Drill 1.9 introduces the Parquet filter pushdown option. Parquet filter pushdown is a performance optimization that prunes extraneous data from a Parquet file to reduce the amount of data that Drill scans and reads when a query on a Parquet file contains a filter expression. Pruning data reduces the I/O, CPU, and network overhead to optimize Drill’s performance.
Reference: Parquet Filter Pushdown - Apache Drill
I'm hoping that it makes some key queries fast enough to mitigate the need for using other faster query technologies.
I have a couple of questions in this regard:
- Do the parquet min/max indices get maintained when spark writes a parquet file? If not, I understand I can recreate my files with Drill CTAS.
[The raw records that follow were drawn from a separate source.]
First-principles data

According to DFT (PBE), ScSiGeNbO8 (I-4m2, #119) has a directionally averaged hole effective mass (harmonic mean) of 2.857 mₑ.

According to DFT (PBEsol), LaSi2NbO8 (I-4m2) (+2.4% biaxial strain in the (100) plane, other dimensions held) (remark: doubtful) has a directionally averaged hole effective mass (harmonic mean) of 1.159 mₑ.

At the LAK level, indium chloride (In5Cl9) (R-3c, #167) ((0001) in-plane biaxial strain of -2.4%) (remark: doubtful) shows a directionally averaged hole effective mass (harmonic mean) of 2.243 mₑ.

According to vdW-DF2, ordered WS1.75Te0.25 (Cm, #8) ([100] axis strained uniaxially by +0.8%) has a directionally averaged hole effective mass (harmonic mean) of 0.743 mₑ.

At the DFT-LDA level, Na3H6TaO7 (R3, #146) ((0001) in-plane biaxial strain of +1.6%) (remark: doubtful) shows a directionally averaged hole effective mass (harmonic mean) of 5.138 mₑ.

At the DFT (PBE) level, Al3Y2BN6 (Cm, #8) (under 3 GPa pressure) (remark: doubtful) shows a directionally averaged hole effective mass (harmonic mean) of 3.606 mₑ.

At the DFT (PBEsol) level, MgGeSi2O7 (C2, #5) (remark: doubtful) shows a directionally averaged hole effective mass (harmonic mean) of 2.801 mₑ.

According to DFT (r2SCAN), lead zirconium titanium oxide (Pb3ZrTi2O9) (Pm, #6) (+3% [100]/[010] shear strain) (remark: doubtful) has a directionally averaged hole effective mass (harmonic mean) of 0.562 mₑ.

At the DFT (PBEsol) level, HfGeO4 (Cmmm) shows a directionally averaged hole effective mass (harmonic mean) of 1.652 mₑ, a Voigt–Reuss–Hill shear modulus of 115.8 GPa, an isotropic Young's modulus in the Voigt–Reuss–Hill (VRH) scheme of 297.1 GPa, a Poisson's ratio from the Hill-averaged bulk and shear moduli of 0.283 and an isotropic aggregate V_P of 6.921 km s⁻¹.

According to r2SCAN+rVV10, zinc tin oxide (ZnSnO2) (P4mm, #99) (remark: doubtful) has a directionally averaged hole effective mass (harmonic mean) of 1.095 mₑ.

According to DFT (r2SCAN), W3MoS8 (Imm2) (+2% biaxial strain in the (010) plane) has a directionally averaged hole effective mass (harmonic mean) of 0.569 mₑ.

According to DFT (PBE), ordered Zr0.25Ti0.75O2 (Cm, #8) ((100) in-plane biaxial strain of +1.6%) (remark: doubtful) has a directionally averaged hole effective mass (harmonic mean) of 6.731 mₑ.

At the DFT (PBE) level, Zn5SSe2Te2 (R3m) (+2.4% uniaxial strain along [11-20]) (remark: doubtful: the differences between the cells may be largely numerical noise or rounding) shows a directionally averaged hole effective mass (harmonic mean) of 0.192 mₑ.

According to DFT-LDA, YSi2VO8 (I-4m2) has a directionally averaged hole effective mass (harmonic mean) of 2.319 mₑ.

According to DFT (r2SCAN), indium gallium nitride (InGa5N6) (Cm, #8) ([001] axis strained uniaxially by +1%) has a directionally averaged hole effective mass (harmonic mean) of 0.457 mₑ, an E(ε) − E(0) of 1.142 meV per atom and a stress along the uniaxial loading direction (positive for tension) of 3.183 GPa.

According to DFT (PBE), ordered In0.2Sc0.8N (I4/m, #87) has a directionally averaged hole effective mass (harmonic mean) of 0.448 mₑ.

According to GFN1-xTB (tight binding), ZrSi2N4 (Pm, #6) ([010] axis strained uniaxially by -1.2%) has a directionally averaged hole effective mass (harmonic mean) of 1.911 mₑ, an E(ε) − E(0) of 1.427 meV per atom and a stress along the uniaxial loading direction (positive for tension) of -3.109 GPa.

According to DFT (PBEsol), H2Hg2SiO5 (Imm2, #44) has a directionally averaged hole effective mass (harmonic mean) of 2.068 mₑ.

At the GLLB-SC level, SnTiCaSrO6 (Pmmm, #47) (under 2.5 GPa pressure) (remark: doubtful) shows a directionally averaged hole effective mass (harmonic mean) of 1.273 mₑ.

According to revPBE, SnSiC2 (P63mc) (+3% shear strain between [1-100] and [0001]) has a directionally averaged hole effective mass (harmonic mean) of 0.519 mₑ.

According to optB88-vdW, AlCsSeTe (Fmmm, #69) ([010] axis strained uniaxially by +3%) (remark: doubtful) has a directionally averaged hole effective mass (harmonic mean) of 0.633 mₑ.

At the DFT (PBEsol) level, betaII-VLi3O4 (remark: doubtful) shows a directionally averaged hole effective mass (harmonic mean) of 2.848 mₑ.

At the DFT-LDA level, Be2KBO3F2 (R32, #155) (under 20 GPa pressure) shows a directionally averaged hole effective mass (harmonic mean) of 1.852 mₑ.

According to DFT (PBE), HfMgSi2O7 (C2, #5) ([010] axis strained uniaxially by +3%) (remark: doubtful) has a directionally averaged hole effective mass (harmonic mean) of 2.706 mₑ.

At the DFT (r2SCAN) level, ZnCd5SSe5 (Cm, #8) ([010] axis strained uniaxially by +1.2%) shows a directionally averaged hole effective mass (harmonic mean) of 0.291 mₑ, an E(ε) − E(0) of 0.502 meV per atom and a stress along the uniaxial loading direction (positive for tension) of 0.564 GPa.

According to DFT (r2SCAN), Al2InAs2Sb (Imm2, #44) ([001] axis strained uniaxially by -2%) has a directionally averaged hole effective mass (harmonic mean) of 0.183 mₑ, an E(ε) − E(0) of 1.977 meV per atom and a stress along the uniaxial loading direction (positive for tension) of -1.153 GPa.

At the DFT (PBEsol) level, trigonal NaK3Se2O8 (remark: doubtful) shows a directionally averaged hole effective mass (harmonic mean) of 5.682 mₑ.

According to DFT (PBEsol), Zn3Cd2S4Se (R3m, #160) has a directionally averaged hole effective mass (harmonic mean) of 0.323 mₑ.

At the DFT (PBEsol) level, ZnGeCS (Pmm2, #25) (remark: doubtful: the gap is so narrow that the bands may be inverted) shows a directionally averaged hole effective mass (harmonic mean) of 0.569 mₑ.

According to DFT (r2SCAN), yttrium scandium indium nitride (YSc2In2N5) (Imm2, #44) (remark: doubtful) has a directionally averaged hole effective mass (harmonic mean) of 0.439 mₑ.

At the DFT-LDA level, scandium nitride (ScN) (P6_3/mmc, #194) ((0001) in-plane biaxial strain of +0.75%) (remark: doubtful: the gap is so narrow that the bands may be inverted) shows a directionally averaged hole effective mass (harmonic mean) of 0.336 mₑ.

According to DFT-LDA, potassium zinc sulfide (K6ZnS4) (P6_3mc, #186) ([11-20] axis strained uniaxially by +0.75%) (remark: doubtful) has a directionally averaged hole effective mass (harmonic mean) of 1.243 mₑ.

- The documentation says "The query planner can typically prune more data when the tables in the Parquet file are sorted by row groups.". What does "sorted by row groups" mean? I assumed sorting my entire file by a column (say, host-name if I'm storing metrics), would suffice assuming all of my look-ups tend to include the host-name in a where clause.
- If the min-max indices are built into the row-groups, then the row-group size must be pretty important. Can I confirm that the row-group size is based on store.parquet.block-size? Also, does the row-group size have anything to do with the coalesce(#) you use when writing a parquet file from spark? I'm unsure if row-groups are related to # sub-files in the parquet file.